The outer surface of the inner ring or outer ring is coated with an insulating aluminum oxide layer, and a high-quality finish is obtained by applying a plasma spraying process. The coating has high hardness, wear resistance, and good thermal conductivity and insulation properties. The coating has strong adhesion to the substrate and good insulation properties, which can avoid electrical corrosion of the bearing by the induced current, prevent the current from damaging the grease, rolling elements and raceways, and increase the service life of the bearing. In the silent insulated bearing, there is a 100μm-300μm thick coating on the surface of the outer ring or inner ring, which can withstand voltages up to 1000V DC-3000V DC.
A special spraying process forms a coating with uniform thickness and strong adhesion, which can be further treated to prevent moisture and humidity. Silent insulated bearings are cost-effective and reliable than other insulation methods such as shaft or housing insulation. The dimensions and basic technical characteristics of insulated bearings are the same as those of non-insulated bearings and are 100% interchangeable. Suitable for motors and generators, especially variable frequency motors.
Another type of silent insulated bearing is ceramic rolling element bearings. It uses ceramic rolling elements (balls or rollers) made of Si3N4 material; it has excellent insulation properties, its capacitance is basically 40pf, and its insulation performance is better than that of coated bearings. At high temperatures, its DC impedance can also reach the G ohm range, with good insulation properties; ceramic rolling elements have excellent wear resistance and low lubrication requirements.
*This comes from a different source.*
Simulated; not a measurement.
{"formula": "KScGe2Br8", "space_group": "P-1", "property": "one free layer's structure and bands, and the energy to peel it off the crystal", "method": {"name": "r²SCAN+rVV10, with HSE06 for the gap that is marked so", "program": "dft", "known_error": "In our tests its exfoliation energies lay within the wide scatter of measurements for three crystals and 35% under the one measurement for a fourth, the gaps of 11 monolayers were on average a fifth narrower than tunnelling spectra give on a substrate (which itself narrows them), and the ionisation energies of three dichalcogenides were within 0.15 eV of the usual values on a substrate, so that with the narrow gaps their affinities came out 0.4 to 0.6 eV too large, while wide-gap BN's ionisation energy was 1.5 eV too small. Those tests were all without HSE06."}, "notes": ["Energies are for each Å² that the layer has in the crystal.", "Here k is in the reciprocal vectors of the layer's cell.", "The layer's values leave out spin–orbit coupling.", "The layer was relaxed with about 14 Å of vacuum between its images, keeping its symmetry, and wasn't tested for distortions or unstable vibrations.", "The space group and the ground state are the bulk crystal's, as are the sizes of the errors in the later notes, though their warnings about the method hold for the layer too.", "The remaining notes are on the crystal's structure and ground state.", "The gap of a halide in r²SCAN+rVV10 is typically 25 to 35% too narrow, by our tests."], "caution": "Some of these results are doubtful; see the notes after them.", "structure": {"free_layer": {"layer_group_in_its_standard_setting": "p-1", "cell": {"a": 6.401, "b": 8.536, "gamma": 94.44}, "columns": ["element", "x", "y", "height_Å"], "atoms": [["K", 0.0, 0.0, 0.0], ["Sc", 0.0, 0.5, 0.0], ["Ge", 0.4607, 0.6877, -2.371], ["Ge", 0.5393, 0.3123, 2.371], ["Br", 0.4534, 0.9674, -2.505], ["Br", 0.8673, 0.6943, -1.955], ["Br", 0.1344, 0.326, -1.831], ["Br", 0.6431, 0.314, -0.096], ["Br", 0.3569, 0.686, 0.096], ["Br", 0.8656, 0.674, 1.831], ["Br", 0.1326, 0.3057, 1.955], ["Br", 0.5466, 0.0326, 2.505]], "relaxed_in": "r²SCAN+rVV10"}, "bulk_crystal": {"cell": {"a": 6.263, "b": 7.408, "c": 8.291, "alpha": 92.64, "beta": 102.32, "gamma": 96.61}, "sites": [["K", "1a", 0, 0, 0], ["Sc", "1b", 0, 0, 0.5], ["Ge", "2i", 0.473, 0.618, 0.251], ["Br", "2i", 0.1466, 0.7067, 0.3821], ["Br", "2i", 0.2229, 0.2195, 0.3462], ["Br", "2i", 0.2568, 0.6177, 0.9677], ["Br", "2i", 0.3496, 0.0493, 0.7612]], "relaxed_in": "r²SCAN+rVV10", "starting_structure": "a calculated one from the Alexandria database"}}, "values": {"exfoliation_energy_meV_per_Å2": null, "exfoliation_energy_without_relaxing_the_layer_meV_per_Å2": 18.5, "layer_band_gap_eV": null, "layer_spacing_in_the_crystal_Å": 7.34, "shortest_contact_between_layers_Å": 3.3}, "ground_state": {"method": "r²SCAN+rVV10", "program": "dft", "energy_above_hull_meV_per_atom": 52, "magnetic_order": "none"}, "notes_on_the_results": {"notes": ["As the free layer relaxes it breaks or forms bonds (Br–K goes from 5.11 to 3.86 Å), so it's no longer the crystal's layer. The state of the free layer is in doubt, since its cell was still changing at our limit on its steps. So the relaxed layer's figures are unreliable, and none is given as a value. Its structure is given as its runs left it.", "The layer changes its shape when it's freed, with atoms moving by up to 1.5 Å.", "Where the edges lie is less sure than the gap, since other valleys may come close.", "In HSE06, by the DFT code, at the same positions and without spin–orbit coupling, the layer's gap is 3.53 eV, indirect by 0.15 eV. The crystal's gap in HSE06 is 3.60 eV.", "The shortest contact between the crystal's layers is Ge–Br, which may be partly a chemical bond, unlike those in the van der Waals crystals of our tests."]}, "run_times": {"this_property": ["r²SCAN+rVV10 single point, 12 runs (12 atoms, 48 k-points): 3 to 10 s each on 16 vCPUs, summing to 91 s.", "r²SCAN+rVV10 single point, 2 runs (12 atoms, 12 k-points, cell with vacuum): 22 to 24 s each on 4 vCPUs (Intel Xeon).", "r²SCAN+rVV10 relaxation in a fixed cell, 12 runs (12 atoms, 12 k-points, cell with vacuum): from 11 s (6 steps) to 30 s (9 steps) on 16 vCPUs (Intel Xeon), summing to 3.7 min.", "r²SCAN+rVV10 single point with band energies, 2 runs (12 atoms, 12 k-points, cell with vacuum): 13 s (bands at 74 k-points) and 32 s (bands at 45 k-points) on 16 vCPUs.", "HSE06 single point with band energies (12 atoms, 6 k-points, bands at 2 k-points, cell with vacuum): 17 s on 32 vCPUs (Intel Xeon).", "HSE06 single point with band energies (12 atoms, 30 k-points, bands at 6 k-points): 29 s on 16 vCPUs (Intel Xeon).", "Together these used 1.9 vCPU-hours."]}}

It is particularly suitable for high-speed, low-friction, and low-temperature operation; it operates well under dry friction conditions; for small rolling bearings, ceramic rolling element insulated bearings have good economic performance.
Characteristics of electrically insulating bearings
The main categories of electrically insulated bearing products are: electrically insulated deep groove ball bearings, electrically insulated angular contact ball bearings, electrically insulated cylindrical roller bearings, hybrids of electrically insulated inner or outer ring insulated bearings and electrically insulated ceramic rolling elements. bearings. The characteristics of electrically insulating bearings are:
1. Prevent electrical corrosion
2. High resistance (minimum resistance is 200M, can withstand DC voltage up to 3000V)
3. Good electrical performance (using unique sealant to prevent the penetration of condensation water)
By optimizing the design of the contact state between the rolling elements and the raceway, smaller surface roughness and higher geometric accuracy, the electrically insulated bearing has a remarkable silent effect when running at high speed.
Silent insulated bearing cage
1. Cage for deep groove ball bearings
Stamped cage, riveted, steel ball guided (no suffix)
Machine-cut brass cage, riveted, steel ball guided (suffix M)
2. Cage for insulated cylindrical roller bearings
Glass fiber reinforced PA66 cage, window type;
Rolling element guided (suffix P) Machine-cut brass cage, window type;
Rolling element guided (suffix M) Machine-cut brass cage, window type, inner or outer ring guided (model suffix ML).
Working temperature
The allowable temperature of insulating bearings may be limited by the following factors:
1. The dimensional stability of the bearing rings and rolling elements can reach at least 150°C.
2. The working temperature of steel or brass cages is the same as that of the bearing rings and rolling elements; the maximum working temperature of PA66 cages is 120°C.
3. Lubricant.
Silent insulated bearing design
J20B-breakdown voltage 500VDC, dry working environment, coating thickness 100 microns.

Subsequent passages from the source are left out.